WHAT YOU SHOULD DO: Only the lines from the top of the following listing through the line with "orthorhombic Cr2Ni2AgAu3 (Fmmm, no." belong in your answer, exactly as written.

SUPPLIED DATA:
:::

Computed values

C12H6Se6 (C2/c), at 6 GPa by r²SCAN+D3(BJ) => cell volume per atom 11.8 A^3/atom; vs observed: C12H6Se6 (C2/c) at ambient pressure: volume = 16.01 Å³/atom (295 K, diffraction)
Li2HgBr4 (Ama2) by DFT-r2SCAN => cell volume per atom 28.8 A^3/atom
Ga3Al2P4As (R3m) by DFT-PBEsol => cell volume per atom 20.7 A^3/atom
orthorhombic Hf2TiSiO8 (Cmm2, no. 35), -3% (001) biaxial strain by SevenNet-0 (machine-learned potential) => cell volume per atom 10.6 A^3/atom
tetragonal Y4Rh3Pt (P4/mmm, no. 123), +2% (110) biaxial strain by DFT-r2SCAN => cell volume per atom 20.7 A^3/atom
monoclinic Ti4CoNi3 (Cm, no. 8), ordered Cm structure with 50% unlike-atom pairs by r²SCAN+rVV10 => cell volume per atom 13.2 A^3/atom
rhombohedral CaZnGe2O6 (R-3, no. 148) by DFT-PBEsol => cell volume per atom 12.4 A^3/atom; vs observed: CaZnGe2O6 (C2/c): volume = 12.01 Å³/atom (298 K, diffraction)
trigonal MgCd2Te3 (P3m1, no. 156) by PET-OMAD-S (machine-learned potential) => cell volume per atom 33.9 A^3/atom
orthorhombic Sr3Zn6Al3PbGe2 (Fmm2, no. 42) by PET-OMat-S (machine-learned potential) => cell volume per atom 22.1 A^3/atom
monoclinic Ba2BiSbO2Te3 (Cm, no. 8) by DFT-r2SCAN => cell volume per atom 30.4 A^3/atom
orthorhombic Cr2Ni2AgAu3 (Fmmm, no. 69) by BEEF-vdW => cell volume per atom 15.9 A^3/atom
tetragonal Mg2Pt2ZnIn (P-4m2, no. 115), pressure: 8 GPa by DFT-r2SCAN => cell volume per atom 18.4 A^3/atom
tetragonal HgAl2Po4 (I-4, no. 82), +1% (001) biaxial strain by GAM => cell volume per atom 40.2 A^3/atom
tetragonal MgLaIrGe2 (I-4m2, no. 119), [001] axis strained uniaxially by +3.6% by DFT-PBEsol => cell volume per atom 19.5 A^3/atom
tetragonal NbCu2Co (P4/mmm, no. 123) by SCAN+rVV10 => cell volume per atom 12.6 A^3/atom
triclinic C18H12Br4 (P-1, no. 2), pressure: 2 GPa by rVV10 => cell volume per atom 11.2 A^3/atom
tetragonal Mo2RhCo (P4/mmm, no. 123) by MACE-MPA-0 (machine-learned potential) => cell volume per atom 13.9 A^3/atom
orthorhombic CaZrSe3 (Pnma, no. 62) by PET-OMAD-S (machine-learned potential) => cell volume per atom 23.8 A^3/atom
monoclinic KH2PO3Te (Cm, no. 8) by WC => cell volume per atom 16.5 A^3/atom
monoclinic Te3Se4 (C2/m, no. 12), pressure: 3 GPa by DFT (LDA) (remark: doubtful: it relaxed to a cell whose proportions differ from the given one's by over 8%) => cell volume per atom 26.0 A^3/atom
tetragonal Lu2CuO4 (I4/mmm, no. 139) by DFT-r2SCAN => cell volume per atom 11.8 A^3/atom
NpN2 (Fm-3m) by DFT-HSE06 => cell volume per atom 11.8 A^3/atom; vs observed: volume = 12.57 Å³/atom (298 K, diffraction)
Zn5SeTe4 (I-4m2) by DFT-PBEsol => cell volume per atom 26.8 A^3/atom
Sr2CoAsO6 (I4/m) by DFT-PBEsol (remark: not the ground state) => cell volume per atom 11.2 A^3/atom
HSE06 gives the rubidium copper uranium sulfide Rb2Cu2US4 (space group C2/m, No. 12) a calculated smallest valence-to-conduction band separation at the same k-point of 2.16 eV.
HSE06 predicts that the rubidium thallium silver chloride RbTlAg2Cl4 (space group I222, No. 23) has a calculated smallest valence-to-conduction band separation at the same k-point of 3.62 eV, a calculated E_gap with SO coupling of 2.95 eV and a calculated smallest same-k valence-to-conduction gap with SOC of 3.47 eV.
{"formula": "MgAg2SiS4", "sg": "I-4", "xc": "DFT (PBEsol)", "orientationally averaged effective hole mass (harmonic average) [m_0]": 1.096, "Hill-averaged shear modulus G_H [GPa]": 17.77, "Young's modulus (Voigt–Reuss–Hill average) [GPa]": 49.00, "elastic stiffness constant C11 [GPa]": 83.28, "elastic stiffness constant C12 [GPa]": 59.39}
{"formula": "In2Ga2As3Sb", "sg": "P3m1", "xc": "DFT (PBEsol)", "remark": "without LO-TO splitting", "highest phonon wavenumber at q = 0 (without LO–TO splitting) [cm^-1]": 245}
{"formula": "zinc-blende CdS", "sg": "F-43m", "case": "-0.5% biaxial strain in the (110) plane", "xc": "r2SCAN meta-GGA", "volume [A^3/atom]": 25.3, "experiment": "unstrained CdS (F-43m): volume 24.81 Å³/atom (diffraction)"}
{"formula": "CaMgZn2In", "sg": "I-4m2", "xc": "r2SCAN meta-GGA", "crystallographic density D_x [g cm⁻³]": 4.660, "mean nearest-neighbour (NN) spacing [angstrom]": 2.733, "unit-cell edge length a [angstrom]": 4.374, "lattice constant c [angstrom]": 11.55, "mean bond length between the In site and its 4 nearest neighbours [angstrom]": 2.757}
{"formula": "PdCuSbO", "sg": "P4/nmm", "xc": "MACE-MPA-0 (machine-learned potential)", "bulk modulus [GPa]": 60}
{"formula": "Y2ZrP3", "sg": "I4/mmm", "xc": "r2SCAN meta-GGA", "bulk modulus [GPa]": 105}
{"formula": "Sn3Cu2In", "sg": "P-6m2", "xc": "DFT-LDA", "formation energy per atom [eV per atom]": 0.14}
{"formula": "AcScSO6", "sg": "P312", "xc": "SevenNet-0+D3(BJ) (machine-learned potential)", "bulk modulus [GPa]": 120}
{"formula": "ZrTi3Pb2O4", "sg": "Amm2", "xc": "r2SCAN+rVV10", "magnetization M [Bohr magnetons per atom]": 0.26}
{"formula": "SrZnO2", "sg": "Cmcm", "xc": "DFT (PBEsol)", "remark": "without LO-TO splitting", "highest phonon wavenumber at q = 0 (without LO–TO splitting) [cm^-1]": 639}
{"formula": "NbRuSi", "sg": "P4/nmm", "case": "on the lattice of NbCoSi", "xc": "HSE06 hybrid DFT", "density of states within about 0.2 eV of the Fermi energy [states/eV per atom]": 0.505}
{"formula": "GaAlS2Se", "sg": "Cm", "case": "+2.4% uniaxial strain along [010], other dimensions held", "xc": "DD-PBE0", "calculated band gap [eV]": 3.04}
{"formula": "NaAlAsH", "sg": "P63mc", "xc": "r2SCAN+D3(BJ)", "formation energy per atom [eV per atom]": -0.55}
{"formula": "In2SnF4", "sg": "I4/mmm", "xc": "HSEsol+SOC", "calculated band gap [eV]": 1.54}
{"formula": "KGeO6I", "sg": "P312", "case": "+2.4% uniaxial strain along [1-100]", "xc": "OFR2", "volume [A^3/atom]": 14.8}
{"formula": "W2Mo2SiGe7", "sg": "I4mm", "xc": "DFT (PBEsol)", "density of states within about 0.4 eV of the Fermi energy [states/eV per atom]": 0.245, "Hill-averaged shear modulus G_H [GPa]": 151.4, "Young's modulus (Voigt–Reuss–Hill average) [GPa]": 358.9, "Γ-point frequency of the computational cell's topmost phonon branch [cm^-1]": 341.5, "formation energy referenced to the P4/mmm phases of WMoGe4 and WMoSi4 [meV/atom]": 11.74, "Poisson's ratio (Voigt–Reuss–Hill average)": 0.186}
{"formula": "CdTi2C", "sg": "R3m", "xc": "DFT-LDA", "volume [A^3/atom]": 14.1}
{"formula": "Ti2PtSi2", "sg": "P4/mbm", "xc": "PET-OMat-S (machine-learned potential)", "bulk modulus [GPa]": 162}
{"formula": "ZrIr2", "sg": "Cmmm", "xc": "HISS", "density of states within about 0.2 eV of the Fermi energy [states/eV per atom]": 0.426}
{"formula": "RbKBr2F2", "sg": "Cmcm", "case": "+1.5% biaxial strain in the (100) plane", "xc": "HISS", "calculated band gap [eV]": 3.98}
{"formula": "TaRhNi4", "sg": "F-43m", "xc": "HSE06 hybrid DFT", "volume [A^3/atom]": 11.8}
{"formula": "SnSi4", "sg": "R-3m", "xc": "r2SCAN meta-GGA", "remark": "without LO-TO splitting", "highest phonon wavenumber at q = 0 (without LO–TO splitting) [cm^-1]": 497}
{"formula": "NbV2MoB4", "sg": "Amm2", "xc": "PET-MAD-S 1.6 (machine-learned potential)", "formation energy per atom [eV per atom]": -0.78}
{"formula": "Sr2CN2ClBr", "sg": "Cm", "xc": "optB88-vdW", "lowest zone-center optical phonon frequency (negative if imaginary) [cm^-1]": 80.34}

:::

REPLY TO THE EXERCISE:
Computed values

C12H6Se6 (C2/c), at 6 GPa by r²SCAN+D3(BJ) => cell volume per atom 11.8 A^3/atom; vs observed: C12H6Se6 (C2/c) at ambient pressure: volume = 16.01 Å³/atom (295 K, diffraction)
Li2HgBr4 (Ama2) by DFT-r2SCAN => cell volume per atom 28.8 A^3/atom
Ga3Al2P4As (R3m) by DFT-PBEsol => cell volume per atom 20.7 A^3/atom
orthorhombic Hf2TiSiO8 (Cmm2, no. 35), -3% (001) biaxial strain by SevenNet-0 (machine-learned potential) => cell volume per atom 10.6 A^3/atom
tetragonal Y4Rh3Pt (P4/mmm, no. 123), +2% (110) biaxial strain by DFT-r2SCAN => cell volume per atom 20.7 A^3/atom
monoclinic Ti4CoNi3 (Cm, no. 8), ordered Cm structure with 50% unlike-atom pairs by r²SCAN+rVV10 => cell volume per atom 13.2 A^3/atom
rhombohedral CaZnGe2O6 (R-3, no. 148) by DFT-PBEsol => cell volume per atom 12.4 A^3/atom; vs observed: CaZnGe2O6 (C2/c): volume = 12.01 Å³/atom (298 K, diffraction)
trigonal MgCd2Te3 (P3m1, no. 156) by PET-OMAD-S (machine-learned potential) => cell volume per atom 33.9 A^3/atom
orthorhombic Sr3Zn6Al3PbGe2 (Fmm2, no. 42) by PET-OMat-S (machine-learned potential) => cell volume per atom 22.1 A^3/atom
monoclinic Ba2BiSbO2Te3 (Cm, no. 8) by DFT-r2SCAN => cell volume per atom 30.4 A^3/atom
orthorhombic Cr2Ni2AgAu3 (Fmmm, no. 69) by BEEF-vdW => cell volume per atom 15.9 A^3/atom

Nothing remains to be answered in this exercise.